By Saiful Bahri Kamaruddin
Pix Shahiddan Saidi

BANGI, 17 August 2012 – The National University of Malaysia (UKM) in collaboration with the government of the Czech Republic have launched a coffee-table book The Semang Revisited: The Paul Schebesta’s Collection based on research by the Czech anthropologist in the Malay Peninsular 90 years ago.

It was launched by UKM Vice-Chancellor, Prof Tan Sri Dato’ Wira Dr Sharifah Hapsah Syed Hasan Shahabudin in Kuala Lumpur at a brief ceremony last week at a buka puasa organised by the Institute of Occidental Studies (IKON).

Deputy Head of the Czech Embassy, Dr Martin Hubinger represented the Ambassador, Jan Fury. Both had contributed to the publication of book by securing rights of Schebesta’s treatise from the original publisher and the Czech Archives.

The book is published as a limited edition and presented to certain selected individuals and is not yet for sale.

Schebesta conducted his research on a tribe of the Orang Asli, then almost unknown to Europeans except the British. Schebesta had written one of the earliest modern treatise about the Semang society of Peninsular Malaysia, Among the Forest Dwarves of Malaya in the 1920s.

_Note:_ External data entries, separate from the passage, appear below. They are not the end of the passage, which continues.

Estimates from a network trained on simulations for known or invented materials:

Calculations on a C substitutional on O (C_O) in silver aluminate (P63/mmc) with ML-DD-RSH-CAM (remark: further charges may be stable) yield a trap depth Ec − Et (0/1+) of 2.19 eV.
Calculations on a Cs substitutional on O (Cs_O) in Ra3Sb2O8 (Imm2) with ML-r2SCAN with HSE06 band edges (remark: further charges may be stable) yield a trap depth Ec − Et (0/1+) of 0.56 eV.
Calculations on a F substitutional on O (F_O) in beta-FeKSiO4 with ML-hybrid DFT (HSE06) (remark: further charges may be stable) yield a trap depth Ec − Et (0/1+) of 1.43 eV.
With ML-hybrid DFT (HSE06), we obtain for a Eu substitutional on Ba (Eu_Ba) in BiLuBa2O6 (R-3) (remark: further charges may be stable) a trap depth Ec − Et (0/1+) of 1.27 eV.
Calculations on a La substitutional on Ca (La_Ca) in Mg2CaSb2 (P-3m1) with ML-r2SCAN+rVV10 with HSE06 band edges (remark: further charges may be stable) yield a trap depth Ec − Et (0/1+) of 0.06 eV.
Calculations on a Cl substitutional on S (Cl_S) in Bi2AgLiS4 (P2/m) with ML-hybrid DFT (HSE06) (remark: further charges may be stable) yield a trap depth Ec − Et (0/1+) of 0.00 eV.
Calculations on a Mg substitutional on Cu (Mg_Cu) in SnZnCu2SeS3 (P1) with ML-r2SCAN with HSE06 band edges (remark: further charges may be stable) yield a trap depth Ec − Et (0/1+) of 0.01 eV.
With ML-hybrid DFT (HSE06), we obtain for a F monovacancy (V_F) in SnSrF6 (R-3) (remark: further charges may be stable) a trap depth Ec − Et (0/1+) of 2.72 eV.
Calculations on Ru on Bi's site in YBiO4 (P2/c) with ML-DD-RSH-CAM (remark: further charges may be stable) yield a trap depth Ec − Et (0/1+) of 0.80 eV.
With ML-hybrid DFT (HSE06), we obtain for a vanadium substitutional on Mg in Ga6Mg5O14 (Pmma) (remark: further charges may be stable) a trap depth Ec − Et (0/1+) of 1.05 eV.
Calculations on an Al antisite on the In site (Al_In) in AlInO3 (R-3) with ML-DD-RSH-CAM (remark: further charges may be stable) yield a trap depth Ec − Et (0/1+) of 4.02 eV.
With ML-hybrid DFT (HSE06), we obtain for S on O's site in Mg3ZnO4 (P4/mmm) (remark: further charges may be stable) a trap depth Ec − Et (0/1+) of 4.11 eV.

His work included many photographs of the Semang, which were included in the new book.

Semang Revisited is co-authored by Emiritus Professor Dato’ Dr Hood Salleh, Profesor Dr Kamaruddin Mohd Said and Associate Professor Rashila Ramli. It consists mainly of photographs from Schebesta’s original work, with brief descriptions of the Czech researcher’s original notes.

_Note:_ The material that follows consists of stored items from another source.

Values estimated by a neural network for known or invented materials:

ML-r²SCAN+rVV10 run on half-Heusler HoNiBi, at 300 K finished: lattice thermal conductivity without isotope scattering = 11 W m⁻¹ K⁻¹
ML-r2SCAN run on LaMg9Pd3 (space group Pbam) finished: Drude plasma frequency = 3.6 eV
ML-r2SCAN run on AgNaTa2S4 (space group P-3m1) finished: Drude plasma frequency = 1.2 eV
ML-r²SCAN+rVV10 run on I41/a NbO2(100) on P2/c MgWO4(010) (remark: this method failed a lab check) finished: W_sep = 0.7 J/m²
ML-r2SCAN run on PbCu2Si2S8 (space group Cc) finished: clamped-ion permittivity ε∞ computed with the r2SCAN functional = 8
ML-r2SCAN run on VCoB (011) surface (space group Pmma) finished: workfunction = 4.1 eV
ML-r²SCAN+rVV10 run on SrLa2Sb2 (space group P4/mbm) finished: bulk modulus K = 51 GPa
ML-r2SCAN run on Sc5Se7 (31-1) surface (space group C2/m) finished: workfunction = 3.8 eV
ML-r²SCAN with HSE06 band edges run on zinc silicate (space group Pnma), magnesium atom occupying a silicon lattice site, in the growth that favours it most (remark: further charges may be stable) finished: E_form (EF at midgap) = 3.7 eV
ML-r²SCAN+rVV10 with HSE06 band edges run on film of HoRh(110) (Pm-3m) on Bi12GeO20(110) (I23) (remark: this method failed a lab check; 4f levels left out) finished: Schottky barrier height for electrons = 0.8 eV
ML-r²SCAN+rVV10 run on C10H8O8Zn (space group I41/acd) finished: bulk modulus K = 30 GPa
ML-r²SCAN with HSE06's shift run on amorphous W12Ge23Te65 (at.%) (remark: a learned potential made the glass; this method failed a lab check) finished: predicted Tauc gap = 0.7 eV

Emeritus Prof Dato’ Dr Hood is Principal Fellow and Director of the Academic Heritage Museum of UKM and the Institute for Environment and Development (LESTARI). He is a renowned anthropologist who has often been consulted on matters about Malaysia’s aborigines.

Prof Kamaruddin is the Director of Penerbit UKM, the university’s publishing arm and is a photographic enthusiast whose works have been exhibited at home and abroad, as well as having sold some of his photographs as works of art.

He is a member of the University Senate and professor of Anthropology at the Faculty of Social Sciences and Humanities. He supervised the digital restoration of Schebesta’s original photographs for the book.

Assoc Prof Rashila is Director of IKON and specialises on Global Governance and Gender and Politics. She is also researching on social rights and social justice of marginalised people.

Prof Hood said Schebesta authored Among the Forest Dwarves of Malaya at a time when Europeans were very interested in societies they perceived as primitive.

The coffee-table book, however, is not judging or analysing Schebesta’s original work, but gives emphasis on the high quality photographs that he took, he said.

Prof Hood said Schebesta was also a Catholic priest whose primary task was to proselyte the Orang Asli but eventually became more interested in learning about their culture and language than trying to convert them.

Prof Kamaruddin praised Schebesta as a very competent and dedicated photographer saying that he was astounded by the quality of the negatives when he first examined them last year in preparation for an exhibition at UKM last Novermber. He said the Czech researcher must have been very meticulous in preparing to shoot the pictures, because the photographs were very sharp and the contrast range was quite broad.

 
Assoc Prof Rashila who examined Schebesta’s Among the Forest Dwarves of Malaya, compared the book favourably with the works of other Europeans at that time. She said while many other academics were biased and hostile to societies they perceived as backward, Schebesta lived with the Semangs in the Belum district of Perak unlike other “Orientalists” who were mere arm-chair researchers who never got to know their subjects.

Paul Schebesta, who died in 1967 at the age of 80, was in the peninsula in 1924 and 1925 to study the Semang community, among whom he lived in their jungle world. He worked in the areas of physical anthropology, ethnology and linguistics and did not accept other anthropologists’  theory that the Semang “pygmies” were a variant or subspecies of ancient mankind but were in fact a species of Homo Sapiens.

Neither did he accept, as others did then, that slightly-built Semang were a degenerative form of humankind and defended their primary-primitive status as a category in its own right.

The main contribution to pygmy ethnology made by Schebesta was to be the first to give a rich description of the culture of the pygmies of Southeast Asia and Africa. In addition to the academic side of his research, Schebesta also set out to help his small forest friends uncover the way to fit into the large picture of the development of mankind to avoid being sidelined by modern civilisation, according to a biographical note on him.

In 2008 two young Czech explorers, Milan Danek and Alena Slezakova, undertook the “Expedition Orang Asli” to retrace Schebesta’s journey and bring to prominence the contributions of his fieldwork among the indigenous people of the Malaysian rainforest.